You points are all valid and I understand that it can be frustrating, I’ve had some of that issues myself. But people (not necessarily you, you probably are aware of that) need to keep in mind that this project is still pretty young, the core developers are not that many, it is not a commercial product and practically still in beta. A lot of things like better usability or user management and a more powerful permission systems have just been recently introduced and do still need work. All in all we can say HA is powerful and evolving fast, I don’t know of any home automation platform out there that has such a vast pallet of products it can work with and a generally super helpful community around it. We all want it to evolve further and improve upon what has been built but we have to accept that things will break from time to time. People (again not you) have to either deal with it or just use something else.

But back to the original topic, HA provides many ways it can be modified and extended beyond what is already built in. The changes recently made should ultimately lead to a more stable world of custom components since they can’t be easily broken by upstream changes. But it also means that the one who modifies components need to take care of things themselves and implement possible upstream changes into his own component.

Sorry if I’ve gotten a bit of track there. :wink:


The last part is optional and not altogether effective. You could try burnt offerings … but they make a mess of the keyboard.
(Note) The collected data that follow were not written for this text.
Computed values

Task: estimate the MS1 result for the (001) surface of Mg2GeSi2O8 (C2/m) (22.9 Å film).
Answer: electron affinity χ 3.63 eV

Q: What does DFT-r2SCAN give for Sc5Bi2Sb2Te (C2/m, #12)?
A: The average volume per atom is 26.2 Å3/atom.

Q: What does DFT (LDA) give for the (010) surface of Na2PtS2 (Immm) (9.9 Å film) (remark: doubtful: it includes the strain energy of another functional's geometry)?
A: The surface energy per unit area is 0.56 J m⁻².

Q: What does MACE-MPA-0+D3(BJ) (machine-learned potential) give for CdMg4ZnO6 (Cm, #8)?
A: The average volume per atom is 12.6 Å3/atom.

Task: estimate the HSEsol result for ordered Zr0.5Ti1.5Ge (I4mm, #107).
Answer: computed Eg 0.00 eV

Q: What does DFT-HSE06 give for a nitrogen dopant on an oxygen site (4-fold site) in BaTiAs2O8 (P-3, #147) (substitution level 1/24) (remark: doubtful: it includes the strain energy of another functional's geometry)?
A: The substitution energy E_sub is 5.21 eV.

Task: estimate the DFT-PBEsol result for a sheet of ZrSHCl (R3m) (2 layers) (remark: doubtful).
Answer: electron affinity χ 5.87 eV

Q: What does DFT-PBEsol give for SnPb2TeO4Br2 (Amm2, #38)?
A: The bulk modulus B0 is 50 GPa.

Task: estimate the DFT-PBEsol result for the (100) surface of LaPt2Zn2 (I4/mmm, #139) (4.0 Å thick film).
Answer: E_vac − EF 3.81 eV

Q: What does DFT-HSE06 give for Ta4V4Pd (Cm, #8)?
A: The N(E) within ~0.4 eV of EF is 0.672 states/eV per atom and the E_mix (ref. Ta8Pd and V8Pd, both I4/mmm) is 19.70 meV/atom.

Task: estimate the DD-RSH-CAM result for a neutral sulfur antisite on the tellurium site in Ge2TeS2 (Cc, #9) (30-atom simulation cell).
Answer: computed largest eigenvalue gap in the neighborhood of the Fermi level 2.686 eV and computed E_LUMO − E_HOMO 2.686 eV

Q: What does DFT-PBEsol give for the (010) surface of TiSi (Cmcm, #63) (14.0 Å thick film)?
A: The E_vac − EF is 3.56 eV.

Task: estimate the DFT-PBEsol result for a vanadium dopant on a silicon site in tetragonal FeSi2 (substitution level 1/16).
Answer: substitution energy E_sub 1.10 eV

Q: What does DFT-HSE06 give for LiBaAlF6 (P312, #149)?
A: The computed largest eigenvalue gap in the neighborhood of the Fermi level is 9.287 eV and the computed E_LUMO − E_HOMO is 9.287 eV.

Q: What does DFT-HSE06 give for the neutral rubidium vacancy in RbPd2F5 (Imma, #74) (32-atom simulation cell) (remark: doubtful: the run may have ended in a false, metastable or unconverged electronic or spin state)?
A: The N(E) within ~0.4 eV of EF is 0.251 states/eV per atom.

Q: What does HISS give for the neutral rhodium vacancy (site 1 of 3) in Sr2Rh4AgSn3 (P-4m2, #115) (30-atom simulation cell)?
A: The N(E) within ~0.4 eV of EF is 0.362 states/eV per atom.

Task: estimate the DFT-r2SCAN result for YPd2Si (Pnma, #62).
Answer: lattice parameter a 7.335 Å, unit cell dimension b 6.931 Å, c 5.514 Å, density ρ 7.814 g/cm^3, average nearest-neighbor distance 2.600 Å and shortest interatomic distance 2.479 Å

Q: What does r2SCAN+rVV10+SOC give for a vanadium dopant on a zirconium site in Zr3Mo3N4 (R32, #155) (substitution level 1/12)?
A: The N(E) within ~0.4 eV of EF is 0.509 states/eV per atom.

Q: What does DFT-r2SCAN give for the neutral nickel vacancy in Hf3Rh3Ni2B (P-62m, #189) (27 atoms per supercell, pure elements as reference)?
A: The formation energy is 1.61 eV.

Task: estimate the MACE-MPA-0 (machine-learned potential) result for neutral oxygen in an interstitial position in NaCuS (P6_3/mmc, #194) (24 atoms per supercell, pure elements as reference).
Answer: formation energy -0.79 eV

Task: estimate the rev-vdW-DF2 result for ZrSn3Te8 (P2/m, #10).
Answer: density ρ 6.423 g/cm^3, average nearest-neighbor distance 2.952 Å, lattice parameter a 9.452 Å, unit cell dimension b 4.136 Å, c 9.935 Å and cell angle beta (conventional cell) 102.2 °

Q: What does DFT-PBEsol give for a manganese dopant on an indium site in InN (6.25% Mn doping)?
A: The total spin moment ms of the cell is 3.926 μ_B and the largest local magnetic moment (spin contribution) is 2.963 μ_B.

Q: What does DFT-HSE06 give for a neutral iridium antisite on the zirconium site in Zr4MoIr3 (I4/mmm, #139) (32-atom simulation cell)?
A: The N(E) within ~0.4 eV of EF is 0.397 states/eV per atom.

Task: estimate the SevenNet-l3i5 (machine-learned potential) result for GaNbO4 (I4_1md, #109).
Answer: Voigt–Reuss–Hill shear modulus 77.86 GPa, E_Hill 205.9 GPa, C11 349.0 GPa, C12 54.12 GPa, C13 150.1 GPa and C33 347.3 GPa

Probably the most succinct description of how to adapt custom components for the “Great Migration”!

The “don’t override the built in components” is the strategy I chose for my two custom components which are enhancements to MQTT climate and alarm_control_panel. I christened this approach “derivation”, meaning to derive a new platform (“my_mqtt”) based on an existing one (“mqtt”). It makes for the easiest installation but has the disadvantage of not benefiting from future improvements to the “Great Migration” (because it still functions like a ‘partial overlay’).

If you have created a custom component that overrides an existing component then you have (at least) three ways of installing it in 0.89. This post contains a summary of the three approaches.


I must admit I’m a little confused about

Maykar for example has not redone his custom components and also a couple of other authors and none of them are using that file at all… so As I had already moved the folder structure around and created the dummy file, I just deleted it again and it seems to work equally well with or without that file… I’d be curious to know why and under what circumstances that file makes a difference…


FWIW, there’s no empty file in the directory (my_mqtt) containing my customized versions of MQTT climate and alarm_control_panel components. Seems to work well with 0.89.1 and I haven’t had any surprises (yet).


There must be a reason for having one … maybe my use-case is an exception (or it defaults to … something).


From my understanding that needs to be there for initialization of the python component. After it is initialized in would guess it could be removed.


I deleted the other files it then creates in a sub-directory as well so I don’t think so. Also when I first moved things around, I didn’t create one… it was only after I read you were supposed to I did that… Then the component devs didn’t use them either so I removed them. Anyway, as I said, I’m confused by this ‘requirement’


Seemed to work for this user… Logitech Harmony removes local API


for that specific component. As I said even the devs for components I use don’t use that in their updated instructions. One of 5 does but the others happily work without it. Hence my confusion.